Works great. Thanks a lot!
2

Way to do it:

a1 = [arr[x] for x in idx] 
a2 = [x for x in arr if x not in a1]

Comments

2

With one traversal:

no, yes = both = [], []
for i, x in enumerate(arr):
    both[i in idx].append(x)

Or (as commented by Chris_Rands):

yes, no = [], []
for i, x in enumerate(arr):
    (yes if i in idx else no).append(x)

Though idx should either be small for this or turned into a set (same goes for the solutions in the other answers, I guess they just don't want to talk about it).

Demo:

>>> if 1:
    arr = [1, 2, 3, 4, 5, 6, 7, 8]
    idx = [0, 3, 4, 6]
    no, yes = both = [], []
    for i, x in enumerate(arr):
        both[i in idx].append(x)
    print('yes', yes)
    print('no', no)

yes [1, 4, 5, 7]
no [2, 3, 6, 8]

3 Comments

@Chris_Rands Hmm, what if I rename both to noyes or no_yes?
Well it's subjective I guess, but personally I prefer the other way, plus it might be less confusing for beginners perhaps
@Chris_Rands Ok, I'll add it. I thought one reason I started using mine was that it was faster, but I just timed it again and it was slower.
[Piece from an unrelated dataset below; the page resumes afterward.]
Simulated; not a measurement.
{"material": "amorphous Ta₇₆La₁₆Ti₈ oxide", "family": "optical oxide films and glasses", "design": {"base": "Ta", "second": "La", "second_percent": 16, "third": "Ti", "third_percent": 8, "fourth": null, "fourth_percent": 0}, "nominal_atomic_percent": {"La": 4.85, "O": 69.7, "Ta": 23.03, "Ti": 2.42}, "method": "One cell of this glass, which learned potentials quenched from the melt and DFT then relaxed. One cell's values scatter about the glass's. Springs kept the hot anions from pairing. So fast a quench leaves more disorder than a real glass has, and the composition may really crystallise or unmix. VASP then calculated the cells in r²SCAN+rVV10 at one k-point, without spin. A cell counts as relaxed if no force is over 0.15 eV/Å. A learned potential proposes how the ions follow a strain or a field, and directions in which it slides are pinned. That can leave one cell's modulus a fifth too high. The moduli are Voigt's averages, an upper bound. Neighbours are counted within 1.32 times the cation's usual distance to its three nearest anions, and their means are over the cations. The mean bond length averages each kind of bond's median. The formation energy is from the elements' crystals and molecules, whose runs had their own cutoff and k-meshes, with no correction. The electrons' responses are plain r²SCAN's. The spectrum is of independent electrons on a finer mesh, with the empty bands raised by HSE06's shift. Tauc's line is fitted where α is 30,000 to 200,000 per cm, and no gap is given where it ends well below the cells' lowest transitions. The index is at 633 nm, from ε∞ in a finite field, with that spectrum's dispersion.", "check_against_measurements": {"summary": "Against measurements on dense films and bulk glasses of oxides and oxynitrides, this method's mean error, and its root-mean-square error in a change, were: density 1% low and 5% (45 cases); Young's modulus 18% low and 21% (29 cases); index 1% high and 3% (34 cases); dielectric constant κ 3% low and 37% (76 cases); Tauc gap 13% low and 23% (31 cases, and 1 with no value). Over amorphous materials of all sorts, they were 1% high and 2% for 50 bond lengths, and 1% high and 13% for 53 coordination numbers. No formation energy or thermal conductivity was compared.", "properties": {"density": {"bar": "met", "least_change_taken_as_resolved": "12%"}, "Young's modulus": {"bar": "missed, with an error in a change of 21% (23% among films), against a bar of 11% and 64% for predicting no change", "least_change_taken_as_resolved": "26%"}, "refractive index": {"bar": "missed, with an error in a change of 4.1% among films, against a bar of 3.5% and 19% for predicting no change", "least_change_taken_as_resolved": "7%"}, "dielectric constant κ": {"bar": "missed, with an error in a change of 37% (45% among films), against a bar of 15% and 90% for predicting no change", "least_change_taken_as_resolved": "57%"}, "Tauc gap": {"bar": "missed, with an error in a change of 23%, against a bar of 9% and 39% for predicting no change", "least_change_taken_as_resolved": "26%"}, "mean bond length": {"bar": "missed, with an error in a change of 2.7% among films, against a bar of 2% and 22% for predicting no change", "least_change_taken_as_resolved": "4%"}, "mean coordination number": {"bar": "missed, with an error in a change of 13% (15% among films), against a bar of 10% and 69% for predicting no change", "least_change_taken_as_resolved": "17%"}}}, "atoms_in_the_cell": {"La": 5, "O": 69, "Ta": 23, "Ti": 2}, "density_g_per_cm3": 7.072, "youngs_modulus_gpa": 88.202, "mean_coordination": 5.8, "mean_bond_length_angstrom": 2.064, "formation_energy_ev_per_atom": -3.18, "bulk_modulus_gpa": 74.456, "shear_modulus_gpa": 33.857, "failures": [], "structure_from_the_learned_potential": {"cubic_cell_side_angstrom": 11.259, "positions_angstrom": {"La": [[10.513, 1.391, 2.404], [4.499, 7.76, 2.827], [2.787, 10.5, 0.104], [7.482, 0.101, 5.453], [1.86, 4.865, 3.321]], "O": [[0.156, 2.529, 9.478], [8.158, 8.649, 11.065], [0.427, 0.993, 4.337], [4.463, 5.532, 2.384], [8.734, 0.799, 0.736], [1.482, 8.861, 1.363], [6.801, 5.231, 0.568], [9.221, 6.298, 0.864], [2.092, 4.041, 10.419], [4.912, 3.447, 6.678], [8.692, 9.27, 4.669], [5.848, 0.726, 3.517], [7.028, 2.438, 6.008], [9.512, 3.895, 2.581], [2.93, 1.701, 10.809], [4.863, 8.294, 8.017], [11.004, 4.855, 4.613], [9.861, 8.75, 2.085], [0.385, 3.315, 1.25], [6.851, 7.691, 1.698], [7.084, 4.815, 3.497], [6.487, 10.025, 9.77], [2.597, 2.705, 2.601], [8.155, 4.718, 5.682], [7.267, 4.126, 8.06], [8.46, 6.251, 9.404], [0.973, 10.089, 9.442], [2.793, 3.735, 5.048], [7.38, 1.852, 9.399], [9.642, 10.584, 6.696], [2.006, 8.455, 7.298], [9.29, 7.018, 6.58], [0.954, 6.268, 8.497], [11.005, 5.042, 10.433], [6.342, 9.514, 6.488], [9.083, 6.744, 3.579], [2.225, 6.109, 5.911], [11.212, 7.835, 10.574], [2.8, 7.908, 9.969], [0.102, 8.214, 5.26], [5.976, 0.6, 7.481], [0.34, 6.015, 1.7], [4.033, 5.825, 7.999], [10.687, 8.799, 7.963], [6.529, 7.862, 4.336], [4.69, 3.153, 0.998], [6.087, 0.133, 0.652], [5.144, 5.633, 5.461], [0.621, 0.698, 0.554], [4.69, 9.076, 0.83], [2.28, 7.287, 3.562], [5.96, 7.426, 10.335], [2.033, 9.92, 4.937], [4.342, 5.364, 10.561], [9.777, 0.42, 9.336], [10.12, 4.555, 7.784], [9.22, 3.296, 11.129], [7.389, 10.014, 2.232], [8.547, 0.887, 3.478], [3.854, 10.667, 9.117], [3.477, 0.162, 2.22], [1.946, 3.838, 7.681], [6.826, 6.666, 7.208], [0.934, 0.464, 7.183], [4.034, 8.163, 5.317], [5.197, 3.224, 3.777], [3.351, 1.118, 5.011], [7.013, 2.702, 1.815], [4.835, 2.842, 9.137]], "Ta": [[6.279, 2.509, 7.91], [1.151, 2.314, 11.04], [5.392, 10.187, 8.327], [4.333, 6.946, 9.426], [8.218, 8.392, 3.038], [10.182, 4.651, 0.791], [1.112, 8.12, 8.91], [7.694, 6.834, 11.033], [5.935, 4.386, 1.968], [6.472, 9.531, 0.45], [3.92, 3.519, 10.598], [8.409, 5.622, 7.605], [7.14, 0.891, 2.121], [0.017, 7.826, 1.152], [9.279, 5.0, 4.116], [3.908, 1.605, 3.242], [1.694, 0.355, 5.446], [6.193, 4.062, 5.152], [0.437, 4.452, 8.75], [3.261, 4.61, 6.571], [5.746, 7.731, 6.067], [10.887, 10.753, 8.206], [2.033, 7.912, 5.343]], "Ti": [[8.83, 1.64, 10.401], [9.875, 8.652, 6.113]]}}, "structure_relaxed_by_dft": {"cubic_cell_side_angstrom": 11.245, "positions_angstrom": {"La": [[10.415, 1.496, 2.357], [4.518, 7.726, 2.838], [2.754, 10.593, 0.154], [7.555, 0.137, 5.53], [1.912, 4.827, 3.294]], "O": [[0.22, 2.466, 9.201], [8.131, 8.654, 11.08], [0.42, 1.058, 4.254], [4.505, 5.49, 2.389], [8.63, 0.559, 0.812], [1.386, 8.941, 1.317], [6.864, 5.187, 0.567], [9.302, 6.324, 0.836], [1.957, 4.08, 10.267], [4.96, 3.457, 6.672], [8.696, 9.293, 4.679], [5.817, 0.695, 3.596], [7.077, 2.459, 6.065], [9.423, 3.939, 2.445], [2.758, 1.793, 10.821], [4.832, 8.307, 8.003], [10.954, 4.708, 4.487], [9.783, 8.764, 2.078], [0.624, 3.492, 1.346], [6.856, 7.63, 1.693], [7.127, 4.746, 3.468], [6.468, 10.01, 9.77], [2.736, 2.733, 2.607], [8.116, 4.78, 5.675], [7.257, 4.183, 8.087], [8.486, 6.268, 9.403], [0.999, 10.088, 9.442], [2.912, 3.7, 4.993], [7.423, 1.975, 9.479], [9.616, 10.607, 6.726], [2.007, 8.407, 7.253], [9.237, 7.095, 6.594], [0.964, 6.247, 8.553], [10.774, 4.855, 10.299], [6.298, 9.548, 6.471], [9.109, 6.749, 3.586], [2.219, 6.079, 5.832], [11.139, 7.857, 10.51], [2.806, 7.931, 9.951], [0.082, 8.166, 5.242], [6.027, 0.634, 7.556], [0.406, 6.043, 1.598], [4.054, 5.812, 7.979], [10.722, 8.831, 7.934], [6.547, 7.842, 4.354], [4.697, 3.177, 0.898], [5.977, 0.102, 0.689], [5.152, 5.636, 5.442], [0.572, 0.766, 0.555], [4.639, 9.0, 0.816], [2.276, 7.286, 3.497], [5.973, 7.372, 10.307], [1.964, 9.892, 4.86], [4.19, 5.393, 10.588], [9.716, 0.331, 9.43], [10.112, 4.605, 7.634], [9.856, 2.777, 0.1], [7.261, 9.953, 2.285], [8.502, 0.881, 3.497], [3.842, 10.71, 9.13], [3.448, 0.151, 2.33], [1.962, 3.835, 7.565], [6.803, 6.689, 7.226], [0.914, 0.446, 7.149], [4.014, 8.159, 5.296], [5.263, 3.191, 3.757], [3.319, 1.096, 5.132], [7.012, 2.624, 1.736], [4.796, 2.876, 9.128]], "Ta": [[6.302, 2.541, 7.971], [0.931, 2.404, 10.958], [5.366, 10.195, 8.327], [4.326, 6.926, 9.429], [8.169, 8.384, 3.079], [10.342, 4.698, 0.847], [1.138, 8.104, 8.891], [7.716, 6.819, 11.05], [5.933, 4.311, 1.932], [6.418, 9.492, 0.452], [3.796, 3.514, 10.547], [8.409, 5.65, 7.608], [7.065, 0.823, 2.16], [11.189, 7.875, 1.1], [9.211, 4.989, 4.069], [3.917, 1.584, 3.376], [1.624, 0.344, 5.4], [6.223, 4.054, 5.168], [0.44, 4.399, 8.626], [3.305, 4.631, 6.512], [5.719, 7.743, 6.092], [10.889, 10.765, 8.243], [2.014, 7.91, 5.29]], "Ti": [[8.812, 1.481, 10.523], [9.872, 8.683, 6.114]]}}, "run_times": ["melt and quench on the learned potential PET-MAD-S 1.6 (with VASP's single points, to correct its pressure), 6 runs (96 to 102 atoms): 5,693 to 10,340 s each on 4 vCPUs (AMD EPYC, Intel Xeon).", "r²SCAN+rVV10 relaxation in VASP, 6 runs (96 to 102 atoms): 1,183 to 7,700 s each on 16 vCPUs (AMD EPYC, Intel Xeon).", "r²SCAN response to a field in VASP, 4 runs (99 to 102 atoms): 2,013 to 5,810 s each on 16 vCPUs (AMD EPYC, Intel Xeon).", "r²SCAN+rVV10 force constants in VASP, 4 runs (99 to 102 atoms): 722 to 1,130 s each on 16 vCPUs (AMD EPYC, Intel Xeon).", "r²SCAN+rVV10 elastic constants in VASP, 6 runs (96 to 102 atoms): 1,374 to 4,269 s each on 16 vCPUs (AMD EPYC, Intel Xeon).", "HSE06 levels in VASP, 4 runs (99 to 102 atoms): 373 to 639 s each on 16 vCPUs (AMD EPYC).", "r²SCAN optical spectrum in VASP, 4 runs (99 to 102 atoms): 1,146 to 2,631 s each on 16 vCPUs (AMD EPYC, Intel Xeon).", "r²SCAN response to a field in VASP (again, by damped steps, as the Born charges had missed their sum rule) (102 atoms): 3,913 s on 16 vCPUs (Intel Xeon)."]}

Thanks.
2

There is a neat solution with numpy:

import numpy as np

arr = np.asarray([1, 2, 3, 4, 5, 6, 7, 8])  # converts your list in numpy array
idx1 = [0, 3, 4, 6]
idx2 = [1, 2, 5, 7]

arr1 = arr[idx1]  # [1 4 5 7]
arr2 = arr[idx2]  # [2 3 6 8]

Comments

1

You can use itertools for a one line solution:

import itertools
arr = [1, 2, 3, 4, 5, 6, 7, 8]
idx = [0, 3, 4, 6]
[(out_index, not_in_arr), (in_index, in_arr)] = [(a, list(b)) for a, b in itertools.groupby(sorted(arr, key=lambda x:arr.index(x) in idx), key=lambda x:arr.index(x) in idx)]
print(not_in_arr)
print(in_arr)

Output:

[2, 3, 6, 8]
[1, 4, 5, 7]

Comments

0

You can also map each value in arr to a dictionary, indicating if it's index is present in idx:

arr = [1, 2, 3, 4, 5, 6, 7, 8]
idx = [0, 3, 4, 6]

# converted to a set
idx_lookup = set(idx)

d = {x: True if i in idx_lookup else False for i, x in enumerate(arr)}
print(d)

Which gives this dictionay:

{1: True, 2: False, 3: False, 4: True, 5: True, 6: False, 7: True, 8: False}

I also converted idx to a set since in this case, duplicate indices are not necessary, and set/dictionary lookup is O(1). However, list lookup is O(n), so this optimization is worth it if possible.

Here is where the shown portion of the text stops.